‘”You told me to bring cannon-shot next time, an’ I’ve brought ’em.”
‘He saw we had. He ripped out a fathom and a half o’ brimstone
Spanish, and he swung down on our rail, and he kissed me before all
his fine young captains. His men was swarming out of the lower ports
ready to unload us. When he saw how I’d considered all his likely
wants, he kissed me again.
This is from “Simple Simon” in “Rewards and Fairies” by Kipling.
I do not understand the meaning of this.
He ripped out a fathom and a half o’ brimstone Spanish
This is from the note of Kipling Society.

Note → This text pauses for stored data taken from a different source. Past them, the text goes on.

Calculated properties

| crystal | symmetry | system | theory | result |
|---|---|---|---|---|
| hexagonal NbBaAs2 | P63/mmc, No. 194 | - | r²SCAN | density of states within about 0.2 eV of the Fermi level 0.604 states/eV per atom |
| orthorhombic VZr2N3 | Immm, No. 71 | +0.5% uniaxial strain along [100] | DFT-LDA | density of states within about 0.2 eV of the Fermi level 0.534 states/eV per atom; spin polarisation near the Fermi level 28.48 %; largest spin moment on one atom 1.214 μB |
| W2TiS6 | P-6m2 | - | r2SCAN+rVV10 | density of states within about 0.2 eV of the Fermi level 0.173 states/eV per atom |
| monoclinic Ni2Mg2Si3 | C2/m, No. 12 | at 4 GPa | GGA-PBEsol | density of states within about 0.2 eV of the Fermi level 0.289 states/eV per atom |
| monoclinic Al3Pd7 | C2/m, No. 12 | -2.4% biaxial strain in the (010) plane, other dimensions held | GGA-PBEsol | density of states within about 0.2 eV of the Fermi level 0.297 states/eV per atom; energy relative to the unstrained cell 21.65 meV/atom; mean in-plane stress, positive in tension -10.89 GPa |
| rhombohedral FeTi3Te6 | R-3, No. 148 | - | GGA-PBEsol | density of states within about 0.2 eV of the Fermi level 0.658 states/eV per atom; shear modulus (Hill average) 50.69 GPa; Young's modulus (Hill average) 122.6 GPa; elastic constant C11 119.5 GPa; elastic constant C12 35.31 GPa; elastic constant C13 49.69 GPa |
| TaVSe4 | P2/m | - | rev-vdW-DF2 | density of states within about 0.2 eV of the Fermi level 0.500 states/eV per atom; spin polarisation near the Fermi level 16.63 %; largest spin moment on one atom 1.110 μB |
| orthorhombic RuLaSi2 | Cmcm, No. 63 | - | r²SCAN | density of states within about 0.2 eV of the Fermi level 0.403 states/eV per atom; shear modulus (Hill average) 70.68 GPa; Young's modulus (Hill average) 176.4 GPa; Poisson's ratio (Hill average) 0.248; longitudinal speed of sound in a polycrystal 5.737 km/s; transverse speed of sound in a polycrystal 3.323 km/s |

[Page 300, line 4] brimstone Spanish Brimstone is sulphur. In this context, ‘fiery’, or ‘burning’. The reader can assume that Drake was swearing exuberantly in Spanish.
I am so glad if somebody kindly teach me.
One of the meanings for “Ripped out” is “burst out with a violent or profane utterance” (quoting after https://www.thefreedictionary.com/rip+out).
“A fathom and a half” is an unit of measurement (equivalent to about 2.7 meters), in this case meaning something like “a lot”.
The word “brimstone” modifies “Spanish”. Brimstone is the alternative name for sulfur, an element associated with fire and heat. Thus, “brimstone Spanish” can be understood as “fiery (= aggressive, passionate) Spanish”.
In total, the whole sentence is a colorful metaphor which can be interpreted as “he said a lot of violent, passionate things in Spanish,” or — as the note from Kipling Society remarks — Drake started “swearing exuberantly in Spanish”.